* What you are asked to do: Scan the listing for the word "plane" and report every line that contains it.

* Stored data:
>>>>>
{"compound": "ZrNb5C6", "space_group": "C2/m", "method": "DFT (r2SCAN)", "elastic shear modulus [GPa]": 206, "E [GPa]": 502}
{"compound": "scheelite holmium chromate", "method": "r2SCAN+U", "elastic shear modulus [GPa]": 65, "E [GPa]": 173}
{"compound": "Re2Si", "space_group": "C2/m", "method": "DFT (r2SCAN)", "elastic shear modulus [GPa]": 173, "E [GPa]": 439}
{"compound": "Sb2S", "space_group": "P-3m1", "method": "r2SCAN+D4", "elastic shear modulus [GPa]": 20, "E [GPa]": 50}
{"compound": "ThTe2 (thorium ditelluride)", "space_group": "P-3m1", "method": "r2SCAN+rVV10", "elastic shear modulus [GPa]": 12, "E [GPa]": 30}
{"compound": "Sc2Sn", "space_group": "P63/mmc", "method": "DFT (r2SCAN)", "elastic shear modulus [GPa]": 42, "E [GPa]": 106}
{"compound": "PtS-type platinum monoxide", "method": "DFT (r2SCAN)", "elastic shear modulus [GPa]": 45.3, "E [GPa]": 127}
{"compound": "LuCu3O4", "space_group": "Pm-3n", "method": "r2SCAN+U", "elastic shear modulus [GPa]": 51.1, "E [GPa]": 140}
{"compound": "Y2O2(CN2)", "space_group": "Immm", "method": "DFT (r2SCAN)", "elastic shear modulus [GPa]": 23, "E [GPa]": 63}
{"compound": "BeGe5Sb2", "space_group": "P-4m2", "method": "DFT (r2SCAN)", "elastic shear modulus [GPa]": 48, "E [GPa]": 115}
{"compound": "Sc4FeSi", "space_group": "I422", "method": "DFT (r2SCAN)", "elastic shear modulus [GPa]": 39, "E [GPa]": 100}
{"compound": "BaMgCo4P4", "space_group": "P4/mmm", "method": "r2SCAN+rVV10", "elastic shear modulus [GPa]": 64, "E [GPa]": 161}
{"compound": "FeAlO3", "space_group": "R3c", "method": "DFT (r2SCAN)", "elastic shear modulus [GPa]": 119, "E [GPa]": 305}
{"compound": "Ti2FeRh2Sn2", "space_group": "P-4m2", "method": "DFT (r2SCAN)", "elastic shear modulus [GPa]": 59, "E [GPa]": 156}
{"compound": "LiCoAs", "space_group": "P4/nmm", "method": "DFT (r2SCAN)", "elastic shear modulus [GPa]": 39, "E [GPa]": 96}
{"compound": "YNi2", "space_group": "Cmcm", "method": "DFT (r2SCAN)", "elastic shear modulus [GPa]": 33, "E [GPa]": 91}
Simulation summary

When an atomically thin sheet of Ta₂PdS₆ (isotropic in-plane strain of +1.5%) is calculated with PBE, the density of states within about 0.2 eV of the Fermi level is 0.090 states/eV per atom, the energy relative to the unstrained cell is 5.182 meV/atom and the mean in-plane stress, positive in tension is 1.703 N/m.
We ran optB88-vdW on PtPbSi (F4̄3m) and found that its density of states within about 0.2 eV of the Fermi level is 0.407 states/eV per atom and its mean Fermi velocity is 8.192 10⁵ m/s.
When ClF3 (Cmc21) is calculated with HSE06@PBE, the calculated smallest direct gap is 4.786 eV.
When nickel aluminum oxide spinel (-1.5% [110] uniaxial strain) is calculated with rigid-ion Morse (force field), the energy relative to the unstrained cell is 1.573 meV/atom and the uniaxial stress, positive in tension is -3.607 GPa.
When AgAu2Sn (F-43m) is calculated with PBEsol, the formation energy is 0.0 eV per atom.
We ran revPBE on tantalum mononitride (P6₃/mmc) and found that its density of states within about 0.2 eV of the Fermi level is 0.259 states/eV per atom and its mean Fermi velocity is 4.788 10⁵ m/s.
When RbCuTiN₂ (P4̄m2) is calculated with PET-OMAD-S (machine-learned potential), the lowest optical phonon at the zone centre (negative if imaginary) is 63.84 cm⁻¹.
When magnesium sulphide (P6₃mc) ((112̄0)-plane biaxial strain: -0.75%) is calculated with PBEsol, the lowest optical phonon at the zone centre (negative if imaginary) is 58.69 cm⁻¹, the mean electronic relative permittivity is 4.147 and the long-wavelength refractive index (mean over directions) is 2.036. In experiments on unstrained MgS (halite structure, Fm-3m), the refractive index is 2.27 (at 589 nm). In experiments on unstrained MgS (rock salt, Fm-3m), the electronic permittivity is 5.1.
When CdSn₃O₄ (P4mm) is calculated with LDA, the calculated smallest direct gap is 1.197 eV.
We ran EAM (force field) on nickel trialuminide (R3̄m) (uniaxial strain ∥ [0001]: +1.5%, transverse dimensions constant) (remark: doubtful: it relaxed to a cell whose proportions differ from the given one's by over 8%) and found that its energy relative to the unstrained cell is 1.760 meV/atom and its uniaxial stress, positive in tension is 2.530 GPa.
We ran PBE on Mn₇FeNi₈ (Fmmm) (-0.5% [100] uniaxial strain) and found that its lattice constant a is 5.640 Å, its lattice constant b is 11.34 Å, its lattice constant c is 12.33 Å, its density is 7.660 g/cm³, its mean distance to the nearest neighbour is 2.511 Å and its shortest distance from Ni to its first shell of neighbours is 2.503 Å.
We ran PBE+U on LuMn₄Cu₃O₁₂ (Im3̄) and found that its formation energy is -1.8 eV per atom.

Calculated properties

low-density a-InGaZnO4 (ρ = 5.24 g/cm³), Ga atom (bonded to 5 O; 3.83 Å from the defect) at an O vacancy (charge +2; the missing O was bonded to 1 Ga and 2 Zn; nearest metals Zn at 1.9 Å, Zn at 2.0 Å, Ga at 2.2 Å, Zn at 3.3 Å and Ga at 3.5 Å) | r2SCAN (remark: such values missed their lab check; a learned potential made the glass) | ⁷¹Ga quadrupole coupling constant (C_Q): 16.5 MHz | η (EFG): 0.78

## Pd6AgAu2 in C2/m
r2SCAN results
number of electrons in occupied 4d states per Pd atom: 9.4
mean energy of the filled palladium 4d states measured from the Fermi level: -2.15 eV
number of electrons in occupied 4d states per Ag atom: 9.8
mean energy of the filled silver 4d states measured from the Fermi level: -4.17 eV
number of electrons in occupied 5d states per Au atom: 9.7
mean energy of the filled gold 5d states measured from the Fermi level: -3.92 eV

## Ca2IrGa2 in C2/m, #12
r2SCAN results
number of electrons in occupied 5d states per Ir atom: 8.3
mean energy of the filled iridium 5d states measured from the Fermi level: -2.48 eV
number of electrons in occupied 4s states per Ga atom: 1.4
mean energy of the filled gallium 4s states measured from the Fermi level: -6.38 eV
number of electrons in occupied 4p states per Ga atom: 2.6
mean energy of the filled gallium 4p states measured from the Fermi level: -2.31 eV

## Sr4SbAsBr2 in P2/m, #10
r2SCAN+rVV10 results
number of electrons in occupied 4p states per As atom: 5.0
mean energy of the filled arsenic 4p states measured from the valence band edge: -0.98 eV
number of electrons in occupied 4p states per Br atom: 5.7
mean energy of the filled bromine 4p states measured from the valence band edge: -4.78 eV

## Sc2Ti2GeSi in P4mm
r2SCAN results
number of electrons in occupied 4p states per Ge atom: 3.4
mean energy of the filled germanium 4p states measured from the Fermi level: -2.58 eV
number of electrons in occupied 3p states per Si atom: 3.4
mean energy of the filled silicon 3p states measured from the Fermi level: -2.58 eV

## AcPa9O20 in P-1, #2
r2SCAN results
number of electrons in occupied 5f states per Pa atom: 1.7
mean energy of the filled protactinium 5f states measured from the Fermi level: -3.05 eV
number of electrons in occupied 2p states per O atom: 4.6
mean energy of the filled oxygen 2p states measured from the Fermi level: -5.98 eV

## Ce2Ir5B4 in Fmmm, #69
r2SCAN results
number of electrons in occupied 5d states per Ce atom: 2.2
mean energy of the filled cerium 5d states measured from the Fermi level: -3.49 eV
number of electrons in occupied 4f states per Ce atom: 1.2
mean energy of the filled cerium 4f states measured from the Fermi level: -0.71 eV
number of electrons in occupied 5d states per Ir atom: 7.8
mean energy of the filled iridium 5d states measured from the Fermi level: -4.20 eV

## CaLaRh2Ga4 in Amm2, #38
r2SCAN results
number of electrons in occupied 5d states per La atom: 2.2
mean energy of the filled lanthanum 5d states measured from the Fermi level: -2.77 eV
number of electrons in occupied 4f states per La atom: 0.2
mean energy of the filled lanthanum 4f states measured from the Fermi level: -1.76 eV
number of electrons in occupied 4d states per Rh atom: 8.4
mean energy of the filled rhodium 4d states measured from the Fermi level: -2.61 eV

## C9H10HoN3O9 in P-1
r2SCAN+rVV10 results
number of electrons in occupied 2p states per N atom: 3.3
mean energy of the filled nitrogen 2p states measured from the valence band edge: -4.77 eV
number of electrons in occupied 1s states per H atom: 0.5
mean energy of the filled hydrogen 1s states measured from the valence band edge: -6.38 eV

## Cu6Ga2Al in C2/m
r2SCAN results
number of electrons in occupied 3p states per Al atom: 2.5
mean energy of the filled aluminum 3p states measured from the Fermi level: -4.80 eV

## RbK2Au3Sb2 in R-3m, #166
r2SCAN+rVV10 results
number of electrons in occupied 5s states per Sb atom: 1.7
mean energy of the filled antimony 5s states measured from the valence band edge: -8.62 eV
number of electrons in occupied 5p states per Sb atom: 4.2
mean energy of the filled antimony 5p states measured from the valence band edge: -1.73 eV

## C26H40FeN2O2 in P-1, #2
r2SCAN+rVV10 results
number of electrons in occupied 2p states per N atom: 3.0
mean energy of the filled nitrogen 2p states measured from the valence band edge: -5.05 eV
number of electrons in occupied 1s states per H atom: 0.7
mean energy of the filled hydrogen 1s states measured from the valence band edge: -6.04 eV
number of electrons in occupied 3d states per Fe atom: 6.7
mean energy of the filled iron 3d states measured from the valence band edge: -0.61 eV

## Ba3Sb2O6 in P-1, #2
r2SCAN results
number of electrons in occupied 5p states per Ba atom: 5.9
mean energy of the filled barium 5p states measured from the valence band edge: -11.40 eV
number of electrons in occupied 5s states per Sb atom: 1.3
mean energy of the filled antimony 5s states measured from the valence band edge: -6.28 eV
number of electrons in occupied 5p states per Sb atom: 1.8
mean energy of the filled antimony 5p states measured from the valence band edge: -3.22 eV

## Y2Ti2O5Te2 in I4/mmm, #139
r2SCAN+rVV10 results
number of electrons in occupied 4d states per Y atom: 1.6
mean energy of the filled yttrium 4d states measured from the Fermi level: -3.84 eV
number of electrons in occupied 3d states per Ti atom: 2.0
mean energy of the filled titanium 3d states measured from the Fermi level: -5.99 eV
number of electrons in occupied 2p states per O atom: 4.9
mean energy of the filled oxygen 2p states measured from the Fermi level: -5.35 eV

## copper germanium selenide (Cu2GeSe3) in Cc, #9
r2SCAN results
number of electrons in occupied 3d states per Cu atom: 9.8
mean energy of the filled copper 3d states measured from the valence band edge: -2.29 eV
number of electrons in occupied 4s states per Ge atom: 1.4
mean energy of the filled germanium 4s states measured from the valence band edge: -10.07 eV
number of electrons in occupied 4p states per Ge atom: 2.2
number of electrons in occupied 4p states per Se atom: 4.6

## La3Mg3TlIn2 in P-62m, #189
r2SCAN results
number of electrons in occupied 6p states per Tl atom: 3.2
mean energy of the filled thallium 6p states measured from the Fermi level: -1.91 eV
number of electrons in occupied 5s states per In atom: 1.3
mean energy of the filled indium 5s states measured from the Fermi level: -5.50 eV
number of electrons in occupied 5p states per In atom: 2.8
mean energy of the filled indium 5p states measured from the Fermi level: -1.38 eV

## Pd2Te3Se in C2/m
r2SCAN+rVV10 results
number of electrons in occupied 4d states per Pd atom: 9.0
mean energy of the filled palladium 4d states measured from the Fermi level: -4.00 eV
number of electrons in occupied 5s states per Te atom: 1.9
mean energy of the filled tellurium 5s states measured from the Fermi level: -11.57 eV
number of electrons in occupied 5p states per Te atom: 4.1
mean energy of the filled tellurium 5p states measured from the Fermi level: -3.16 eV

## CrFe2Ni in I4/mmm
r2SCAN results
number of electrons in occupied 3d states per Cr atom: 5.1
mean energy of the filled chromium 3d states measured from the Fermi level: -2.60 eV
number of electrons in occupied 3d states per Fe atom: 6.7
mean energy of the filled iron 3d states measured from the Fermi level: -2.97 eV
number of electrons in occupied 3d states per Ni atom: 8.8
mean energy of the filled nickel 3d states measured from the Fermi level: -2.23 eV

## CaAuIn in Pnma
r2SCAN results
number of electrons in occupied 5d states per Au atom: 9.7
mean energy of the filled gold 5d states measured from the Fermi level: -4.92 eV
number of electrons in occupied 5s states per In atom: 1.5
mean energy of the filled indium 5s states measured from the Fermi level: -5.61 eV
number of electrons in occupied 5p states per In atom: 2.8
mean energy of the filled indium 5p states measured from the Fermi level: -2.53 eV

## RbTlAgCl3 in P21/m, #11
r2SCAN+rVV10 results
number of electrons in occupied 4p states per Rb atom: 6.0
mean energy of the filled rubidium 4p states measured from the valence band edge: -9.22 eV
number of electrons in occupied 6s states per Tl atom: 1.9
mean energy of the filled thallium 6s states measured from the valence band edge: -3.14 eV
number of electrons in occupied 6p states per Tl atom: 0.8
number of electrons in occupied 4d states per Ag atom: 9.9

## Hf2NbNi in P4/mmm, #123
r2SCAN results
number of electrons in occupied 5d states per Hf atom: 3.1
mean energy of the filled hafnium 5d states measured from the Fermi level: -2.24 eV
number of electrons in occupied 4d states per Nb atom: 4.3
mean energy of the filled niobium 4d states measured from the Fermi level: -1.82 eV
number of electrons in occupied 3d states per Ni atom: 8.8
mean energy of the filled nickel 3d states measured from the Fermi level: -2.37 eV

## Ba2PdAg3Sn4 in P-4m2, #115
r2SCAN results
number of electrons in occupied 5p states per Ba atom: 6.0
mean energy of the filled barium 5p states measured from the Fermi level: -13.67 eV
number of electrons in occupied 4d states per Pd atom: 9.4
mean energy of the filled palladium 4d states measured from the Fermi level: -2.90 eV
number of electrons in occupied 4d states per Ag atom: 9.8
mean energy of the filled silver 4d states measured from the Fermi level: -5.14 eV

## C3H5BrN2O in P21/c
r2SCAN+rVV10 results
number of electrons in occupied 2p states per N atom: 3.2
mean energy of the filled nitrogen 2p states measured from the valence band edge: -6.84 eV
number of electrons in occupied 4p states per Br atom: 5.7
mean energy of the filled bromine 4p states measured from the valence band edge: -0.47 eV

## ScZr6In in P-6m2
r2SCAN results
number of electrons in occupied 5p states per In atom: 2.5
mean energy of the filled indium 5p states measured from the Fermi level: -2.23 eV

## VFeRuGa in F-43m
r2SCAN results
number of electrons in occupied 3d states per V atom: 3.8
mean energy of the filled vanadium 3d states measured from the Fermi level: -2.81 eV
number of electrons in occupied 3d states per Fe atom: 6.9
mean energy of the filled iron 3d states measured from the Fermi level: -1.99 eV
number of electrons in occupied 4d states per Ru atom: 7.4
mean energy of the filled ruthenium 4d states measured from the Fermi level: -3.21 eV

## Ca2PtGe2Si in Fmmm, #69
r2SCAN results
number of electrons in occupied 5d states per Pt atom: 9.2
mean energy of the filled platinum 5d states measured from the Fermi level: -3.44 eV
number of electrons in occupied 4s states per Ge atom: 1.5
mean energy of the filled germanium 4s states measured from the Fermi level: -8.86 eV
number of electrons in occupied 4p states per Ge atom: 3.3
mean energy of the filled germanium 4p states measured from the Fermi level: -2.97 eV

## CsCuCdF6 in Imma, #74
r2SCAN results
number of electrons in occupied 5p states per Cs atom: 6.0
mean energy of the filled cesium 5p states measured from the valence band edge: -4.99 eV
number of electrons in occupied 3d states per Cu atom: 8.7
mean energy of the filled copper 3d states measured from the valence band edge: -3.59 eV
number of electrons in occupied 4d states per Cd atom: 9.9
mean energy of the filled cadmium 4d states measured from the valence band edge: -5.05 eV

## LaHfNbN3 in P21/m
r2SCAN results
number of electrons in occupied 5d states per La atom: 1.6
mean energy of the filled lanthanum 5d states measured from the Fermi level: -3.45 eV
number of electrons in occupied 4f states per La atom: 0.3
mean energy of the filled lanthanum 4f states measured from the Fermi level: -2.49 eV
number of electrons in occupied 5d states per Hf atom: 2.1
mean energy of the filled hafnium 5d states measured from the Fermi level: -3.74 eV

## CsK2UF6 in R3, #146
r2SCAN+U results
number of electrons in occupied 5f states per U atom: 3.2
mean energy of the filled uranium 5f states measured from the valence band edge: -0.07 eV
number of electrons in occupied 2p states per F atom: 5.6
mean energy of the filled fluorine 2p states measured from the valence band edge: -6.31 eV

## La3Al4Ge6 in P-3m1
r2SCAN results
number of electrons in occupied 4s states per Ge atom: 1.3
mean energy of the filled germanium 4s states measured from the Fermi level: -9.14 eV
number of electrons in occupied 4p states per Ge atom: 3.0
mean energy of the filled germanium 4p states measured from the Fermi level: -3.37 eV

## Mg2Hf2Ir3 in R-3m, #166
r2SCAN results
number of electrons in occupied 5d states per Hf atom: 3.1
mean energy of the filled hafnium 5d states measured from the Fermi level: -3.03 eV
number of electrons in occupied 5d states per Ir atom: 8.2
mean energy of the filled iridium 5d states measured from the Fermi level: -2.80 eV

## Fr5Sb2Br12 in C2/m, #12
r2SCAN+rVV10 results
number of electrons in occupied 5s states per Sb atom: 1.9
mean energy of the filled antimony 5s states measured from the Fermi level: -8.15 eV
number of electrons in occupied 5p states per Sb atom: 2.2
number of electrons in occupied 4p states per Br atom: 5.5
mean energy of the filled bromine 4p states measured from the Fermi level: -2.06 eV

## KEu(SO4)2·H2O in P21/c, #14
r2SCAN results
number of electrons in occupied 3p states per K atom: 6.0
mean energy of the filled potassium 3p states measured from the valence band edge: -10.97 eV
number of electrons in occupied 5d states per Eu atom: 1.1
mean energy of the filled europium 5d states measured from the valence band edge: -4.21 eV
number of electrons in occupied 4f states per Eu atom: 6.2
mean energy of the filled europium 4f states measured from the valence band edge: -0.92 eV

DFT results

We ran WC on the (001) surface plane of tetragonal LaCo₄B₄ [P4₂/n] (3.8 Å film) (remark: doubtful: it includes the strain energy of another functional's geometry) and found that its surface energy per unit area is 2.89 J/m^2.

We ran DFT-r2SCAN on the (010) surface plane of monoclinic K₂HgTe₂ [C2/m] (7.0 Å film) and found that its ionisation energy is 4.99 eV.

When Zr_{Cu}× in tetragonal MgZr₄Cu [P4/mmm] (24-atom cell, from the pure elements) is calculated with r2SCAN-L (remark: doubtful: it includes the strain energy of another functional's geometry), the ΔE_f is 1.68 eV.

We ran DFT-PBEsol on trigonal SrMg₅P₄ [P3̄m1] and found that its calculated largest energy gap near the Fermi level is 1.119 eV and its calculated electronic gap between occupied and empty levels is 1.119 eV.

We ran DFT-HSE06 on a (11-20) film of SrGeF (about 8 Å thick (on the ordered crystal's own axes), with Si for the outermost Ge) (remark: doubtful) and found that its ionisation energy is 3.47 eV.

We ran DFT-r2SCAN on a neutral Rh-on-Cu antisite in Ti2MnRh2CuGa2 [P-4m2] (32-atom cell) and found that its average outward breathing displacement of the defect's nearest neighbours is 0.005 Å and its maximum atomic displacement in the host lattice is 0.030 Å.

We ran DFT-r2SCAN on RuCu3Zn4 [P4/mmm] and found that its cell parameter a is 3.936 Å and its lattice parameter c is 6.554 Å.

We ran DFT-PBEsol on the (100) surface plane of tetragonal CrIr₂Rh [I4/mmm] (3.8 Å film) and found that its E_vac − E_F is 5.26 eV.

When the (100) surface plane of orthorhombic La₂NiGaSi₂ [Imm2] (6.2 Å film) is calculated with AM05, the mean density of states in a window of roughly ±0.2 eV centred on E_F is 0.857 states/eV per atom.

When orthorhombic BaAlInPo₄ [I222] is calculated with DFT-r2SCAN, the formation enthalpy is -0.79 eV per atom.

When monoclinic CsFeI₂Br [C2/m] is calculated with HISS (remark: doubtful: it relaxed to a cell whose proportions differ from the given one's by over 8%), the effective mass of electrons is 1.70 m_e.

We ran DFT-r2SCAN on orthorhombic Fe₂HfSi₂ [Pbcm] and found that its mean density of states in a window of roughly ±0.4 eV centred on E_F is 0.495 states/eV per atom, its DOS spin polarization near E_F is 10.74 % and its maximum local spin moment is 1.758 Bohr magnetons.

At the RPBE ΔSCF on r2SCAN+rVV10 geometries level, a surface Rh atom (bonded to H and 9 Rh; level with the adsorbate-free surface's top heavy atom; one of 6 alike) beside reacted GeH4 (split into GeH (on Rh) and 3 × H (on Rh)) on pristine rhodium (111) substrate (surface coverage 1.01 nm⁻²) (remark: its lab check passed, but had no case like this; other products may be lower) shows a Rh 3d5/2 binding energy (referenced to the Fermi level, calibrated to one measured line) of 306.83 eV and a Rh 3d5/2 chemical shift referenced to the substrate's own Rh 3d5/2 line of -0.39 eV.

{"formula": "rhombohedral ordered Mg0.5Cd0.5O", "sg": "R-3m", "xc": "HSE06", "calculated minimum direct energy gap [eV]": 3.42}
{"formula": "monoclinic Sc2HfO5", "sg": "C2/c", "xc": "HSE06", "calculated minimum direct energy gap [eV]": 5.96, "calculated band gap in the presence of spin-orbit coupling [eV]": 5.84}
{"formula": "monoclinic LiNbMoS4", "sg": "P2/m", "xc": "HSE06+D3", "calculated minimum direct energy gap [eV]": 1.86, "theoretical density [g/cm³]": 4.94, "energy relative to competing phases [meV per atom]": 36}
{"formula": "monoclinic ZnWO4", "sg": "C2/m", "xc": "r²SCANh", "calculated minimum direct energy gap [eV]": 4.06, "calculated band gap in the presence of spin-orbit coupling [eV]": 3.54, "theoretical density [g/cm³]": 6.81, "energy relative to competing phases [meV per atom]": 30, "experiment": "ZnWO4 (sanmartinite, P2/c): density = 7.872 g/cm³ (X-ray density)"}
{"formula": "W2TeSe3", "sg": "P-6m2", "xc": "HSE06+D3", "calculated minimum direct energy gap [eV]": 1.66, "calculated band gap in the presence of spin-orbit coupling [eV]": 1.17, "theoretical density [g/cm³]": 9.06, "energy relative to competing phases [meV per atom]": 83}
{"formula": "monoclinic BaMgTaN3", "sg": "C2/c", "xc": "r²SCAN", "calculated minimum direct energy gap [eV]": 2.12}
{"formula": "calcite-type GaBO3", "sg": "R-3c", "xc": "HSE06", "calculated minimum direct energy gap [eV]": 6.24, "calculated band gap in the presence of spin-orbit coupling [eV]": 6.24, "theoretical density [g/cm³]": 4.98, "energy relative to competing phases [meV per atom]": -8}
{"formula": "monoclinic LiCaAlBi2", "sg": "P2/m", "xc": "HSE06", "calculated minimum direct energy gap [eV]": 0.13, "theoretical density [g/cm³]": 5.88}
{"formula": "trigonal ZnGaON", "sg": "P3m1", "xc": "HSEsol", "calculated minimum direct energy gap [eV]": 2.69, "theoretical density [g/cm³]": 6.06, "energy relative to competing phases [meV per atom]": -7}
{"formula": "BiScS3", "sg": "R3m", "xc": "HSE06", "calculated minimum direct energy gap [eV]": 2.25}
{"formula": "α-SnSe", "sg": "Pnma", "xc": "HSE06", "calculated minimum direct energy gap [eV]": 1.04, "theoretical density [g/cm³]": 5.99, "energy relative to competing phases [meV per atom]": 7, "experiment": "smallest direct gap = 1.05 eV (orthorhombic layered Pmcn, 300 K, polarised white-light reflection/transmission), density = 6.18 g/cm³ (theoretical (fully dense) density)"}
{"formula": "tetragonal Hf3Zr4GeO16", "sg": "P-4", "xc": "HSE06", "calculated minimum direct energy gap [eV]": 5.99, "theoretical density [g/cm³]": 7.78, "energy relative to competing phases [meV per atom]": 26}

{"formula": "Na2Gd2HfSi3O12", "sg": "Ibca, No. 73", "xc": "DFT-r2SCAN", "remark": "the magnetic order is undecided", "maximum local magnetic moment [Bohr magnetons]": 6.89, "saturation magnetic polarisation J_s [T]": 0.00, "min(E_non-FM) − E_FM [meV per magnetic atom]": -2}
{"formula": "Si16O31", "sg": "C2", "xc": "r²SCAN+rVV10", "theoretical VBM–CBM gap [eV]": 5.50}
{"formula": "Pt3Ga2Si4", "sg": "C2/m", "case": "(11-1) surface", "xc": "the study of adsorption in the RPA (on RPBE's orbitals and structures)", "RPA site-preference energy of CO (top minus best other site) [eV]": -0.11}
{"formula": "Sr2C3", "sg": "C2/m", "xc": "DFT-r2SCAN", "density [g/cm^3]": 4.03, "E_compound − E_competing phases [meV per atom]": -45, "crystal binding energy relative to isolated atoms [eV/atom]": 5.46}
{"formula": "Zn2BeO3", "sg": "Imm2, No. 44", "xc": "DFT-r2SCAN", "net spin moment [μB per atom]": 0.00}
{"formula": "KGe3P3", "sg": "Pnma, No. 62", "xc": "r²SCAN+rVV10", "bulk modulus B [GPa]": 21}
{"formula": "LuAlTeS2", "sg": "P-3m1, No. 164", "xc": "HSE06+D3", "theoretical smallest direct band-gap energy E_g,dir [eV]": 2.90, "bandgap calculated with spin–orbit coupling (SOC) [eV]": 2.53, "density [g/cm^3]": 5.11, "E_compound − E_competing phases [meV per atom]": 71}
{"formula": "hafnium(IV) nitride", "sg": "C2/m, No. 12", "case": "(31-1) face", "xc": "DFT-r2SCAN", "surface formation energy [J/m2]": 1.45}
<<<<<
* Solution for this task:
When an atomically thin sheet of Ta₂PdS₆ (isotropic in-plane strain of +1.5%) is calculated with PBE, the density of states within about 0.2 eV of the Fermi level is 0.090 states/eV per atom, the energy relative to the unstrained cell is 5.182 meV/atom and the mean in-plane stress, positive in tension is 1.703 N/m.
When magnesium sulphide (P6₃mc) ((112̄0)-plane biaxial strain: -0.75%) is calculated with PBEsol, the lowest optical phonon at the zone centre (negative if imaginary) is 58.69 cm⁻¹, the mean electronic relative permittivity is 4.147 and the long-wavelength refractive index (mean over directions) is 2.036. In experiments on unstrained MgS (halite structure, Fm-3m), the refractive index is 2.27 (at 589 nm). In experiments on unstrained MgS (rock salt, Fm-3m), the electronic permittivity is 5.1.
We ran WC on the (001) surface plane of tetragonal LaCo₄B₄ [P4₂/n] (3.8 Å film) (remark: doubtful: it includes the strain energy of another functional's geometry) and found that its surface energy per unit area is 2.89 J/m^2.
We ran DFT-r2SCAN on the (010) surface plane of monoclinic K₂HgTe₂ [C2/m] (7.0 Å film) and found that its ionisation energy is 4.99 eV.
We ran DFT-PBEsol on the (100) surface plane of tetragonal CrIr₂Rh [I4/mmm] (3.8 Å film) and found that its E_vac − E_F is 5.26 eV.
When the (100) surface plane of orthorhombic La₂NiGaSi₂ [Imm2] (6.2 Å film) is calculated with AM05, the mean density of states in a window of roughly ±0.2 eV centred on E_F is 0.857 states/eV per atom.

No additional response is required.